Because of its devastating consequences and transboundary nature, the risk of nuclear or other radioactive material being used for terrorist or other criminal purposes by non-State actors continues to be one of the most serious threats of our time.
The universalization and effective implementation of the International Convention for the
Suppression of Acts of Nuclear Terrorism (ICSANT) will contribute to a safer world by facilitating international cooperation, including the exchange of information on nuclear security threats, as well as prosecution and extradition of alleged offenders.

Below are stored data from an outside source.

Relaxed surfaces of Te3Y2S2 (Cmcm)

Miller indices refer to the conventional cell with roughly a = 4.2 Å, b = 40.8 Å, c = 4.2 Å. A slab's termination, or an adsorbate's site, needn't be the most stable one. Unless it was free, the lattice is the bulk crystal's, which may come from another functional.

A (010) slab (4 S, 6 Te and 4 Y atoms), relaxed in r2SCAN:
14
Lattice="4.2032 0 0 0 4.2503 0 0 0 32.0945" pbc="T T F"
Te 2.102 1.063 7.685
Te 0 3.188 7.685
Y 0 1.063 10.193
S 2.102 3.188 10.818
S 0 1.063 12.947
Y 2.102 3.188 13.457
Te 2.102 1.063 16.047
Te 0 3.188 16.048
Y 0 1.063 18.638
S 2.102 3.188 19.147
S 0 1.063 21.277
Y 2.102 3.188 21.902
Te 2.102 1.063 24.41
Te 0 3.188 24.41

A (110) slab (12 S, 18 Te and 12 Y atoms), relaxed in r2SCAN:
42
Lattice="4.2503 0 0 0 20.8505 0 0 0 27.4459" pbc="T T F"
Te 1.063 3.207 7.117
Te 1.063 11.501 8.168
Y 3.188 4.868 8.494
S 3.188 7.499 8.605
Te 1.063 18.977 9.242
Y 3.188 13.443 9.501
S 3.188 15.949 9.482
Te 3.188 2.021 9.561
Y 1.063 7.748 10.253
S 1.063 5.12 10.404
Te 3.188 10.55 10.418
Y 1.063 16.47 11.183
Te 3.188 19.156 11.246
S 1.063 13.659 11.345
Te 1.063 1.705 11.606
Y 3.188 4.264 12.237
S 3.188 7.119 12.386
Te 1.063 10.254 12.541
Y 3.188 13.075 13.245
S 3.188 15.718 13.32
Te 1.063 18.82 13.448
Te 3.188 1.607 13.998
S 1.063 4.709 14.126
Y 1.063 7.352 14.201
Te 3.188 10.173 14.905
S 1.063 13.308 15.06
Y 1.063 16.163 15.209
Te 3.188 18.722 15.84
S 3.188 6.768 16.101
Te 1.063 1.271 16.2
Y 3.188 3.957 16.263
Te 1.063 9.877 17.028
S 3.188 15.307 17.042
Y 3.188 12.679 17.193
Y 1.063 6.984 17.945
Te 1.063 18.406 17.885
S 1.063 4.477 17.964
Te 3.188 1.45 18.204
S 1.063 12.928 18.841
Y 1.063 15.558 18.952
Te 3.188 8.926 19.278
Te 3.188 17.22 20.329

A (111) slab (16 S, 24 Te and 16 Y atoms), relaxed in r2SCAN:
56
Lattice="5.9776 0 0 -1.5443 21.2232 0 0 0 26.3613" pbc="T T F"
Te 0.843 11.077 7.378
Te 3.536 11.588 7.442
Te 0.622 18.914 7.706
Te 3.863 19.463 7.755
S 2.03 6.211 8.717
Y 5.296 5.618 8.909
S 5.019 8.24 8.97
Y 2.253 8.899 9.107
Te 3.762 2.877 9.311
S -0.615 14.258 9.342
Te 0.737 2.777 9.393
Y 2.124 13.568 9.414
S 2.377 16.261 9.498
Y -0.892 16.914 9.543
Te 0.742 19.579 10.746
Te 3.735 19.686 10.75
Te 0.708 11.074 11.182
Te 3.684 11.126 11.19
Y 2.209 5.058 11.311
S 5.218 5.661 11.511
Y 5.14 8.372 11.613
S 2.22 7.852 11.688
Y -0.754 13.779 11.941
S 2.179 14.197 12.115
Y 2.225 16.977 12.12
S -0.804 16.455 12.23
Te 0.717 2.317 12.543
Te 3.737 2.341 12.535
Te 0.695 19.537 13.819
Te 3.652 19.513 13.826
S 2.215 5.399 14.132
Y 5.163 4.877 14.241
S 5.21 7.657 14.247
Y 2.165 8.075 14.42
Y 2.249 13.483 14.748
S -0.809 14.003 14.673
S 2.171 16.193 14.85
Y -0.798 16.797 15.05
Te 3.705 10.728 15.171
Te 0.704 10.78 15.179
Te 3.654 2.169 15.611
Te 0.669 2.276 15.615
Y 2.303 4.94 16.818
S 5.012 5.594 16.863
Y 5.265 8.286 16.948
S 2.026 7.597 17.02
Te 0.674 19.078 16.969
Te 3.627 18.977 17.05
Y -0.842 12.955 17.255
S 2.369 13.615 17.392
Y 2.093 16.236 17.452
S -0.619 15.644 17.645
Te 3.525 2.391 18.606
Te 0.789 2.941 18.656
Te 3.852 10.266 18.919
Te 0.568 10.778 18.984

A (111) slab (16 S, 24 Te and 16 Y atoms), relaxed in r2SCAN:
56
Lattice="5.9776 0 0 1.4778 20.7981 0 0 0 28.9987" pbc="T T F"
Te 6.567 17.743 7.817
Te 3.832 17.193 7.851
Te 3.623 9.444 8.728
Te 0.929 9.956 8.706
S 2.082 14.865 10.033
Y 5.35 15.51 9.978
S 5.077 12.862 10.184
Y 2.341 12.198 10.362
S 2.442 4.868 10.81
S 5.429 6.912 10.751
Y 2.211 7.574 10.783
Te 3.71 18.317 10.752
Te 6.695 18.426 10.75
Y 5.162 4.319 11.09
Te 0.726 1.682 11.925
Te 3.746 1.608 12.007
Te 3.758 10.027 12.494
Te 0.784 10.077 12.494
Y 2.233 15.968 12.519
S 5.26 15.475 12.7
Y 5.217 12.797 12.829
S 2.282 13.233 12.939
Y 5.305 7.438 13.348
S 2.253 6.943 13.503
Y 2.272 4.14 13.558
S 5.236 4.756 13.657
Te 3.75 18.732 13.792
Te 6.772 18.71 13.811
Te 3.772 1.637 15.207
Te 0.75 1.659 15.188
S 2.286 15.613 15.342
Y 5.25 16.229 15.441
S 5.269 13.426 15.496
Y 2.217 12.93 15.651
S 5.239 7.136 16.06
Y 2.305 7.571 16.17
S 2.262 4.894 16.298
Y 5.289 4.401 16.48
Te 0.761 10.292 16.505
Te 3.763 10.342 16.505
Te 3.776 18.76 16.992
Te 6.796 18.687 17.073
Y 2.36 16.05 17.909
Te 0.827 1.943 18.248
Te 3.812 2.051 18.246
Y 5.31 12.794 18.216
S 2.093 13.456 18.248
S 5.08 15.501 18.189
Y 5.181 8.17 18.637
S 2.445 7.507 18.815
Y 2.172 4.859 19.021
S 5.44 5.503 18.966
Te 6.593 10.412 20.293
Te 3.899 10.924 20.27
Te 3.69 3.176 21.147
Te 0.955 2.626 21.182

On 14 November 2023, UNODC held an event, the third within a series of online regional workshops, under the new EU Project Union Support for the universalisation and effective implementation of the International Convention for the Suppression of Acts of Nuclear Terrorism (ICSANT) which started on 1 July 2023 and will run until 30 June 2026. The workshop was addressed to countries in the Pacific that are not yet party to ICSANT. It benefited from the participation of government officials from the Cook Islands, Palau, Tuvalu and Vanuatu.
Opening remarks were delivered by Mr Stefan Tressing, Deputy Head of the Division for Disarmament and Non-proliferation of the EU’s External Action Service. Mr Tressing informed participants of the EU’s long-standing commitment to ICSANT and emphasized how “it is our
common interest that fear of such events do not hamper the peaceful use of nuclear technologies in key areas to meet the sustainable development goals and to improve life conditions in many parts of the world, including in the Pacific.”
UNODC’s Officer-in-Charge for the Pacific Office, Ms Marie Pegie Cauchois, stressed how the risk of theft, smuggling and sabotage was high and that the transnational nature of the threat required a “dedicated and coordinated response from the international community and Member States”, as facilitated under ICSANT.
Mr. John Buchanan, Coordinator of INTERPOL’s Radiological Nuclear Terrorism Prevention Unit, shared the perspective of his organization in assessing threats of nuclear terrorism. He highlighted how when developing and implementing nuclear security legislative frameworks due consideration of “the nexus between radiological material, traditional organized crime and terrorism” and the six factors for threat assessment (“the availability, vulnerability and movability of the material” and “the motivations, intent and capability of the actors”) would be needed.
UNODC experts provided the audience with an overview of the provisions within ICSANT that could effectively assist States parties in preventing and suppressing terrorism and other criminal conduct involving nuclear or other radioactive material, as well the benefits of adherence to the Convention.
Participants were also informed on how to access the various types of support that UNODC and partners offer, such as capacity building, legislative assistance, e-learning modules and other tools and resources.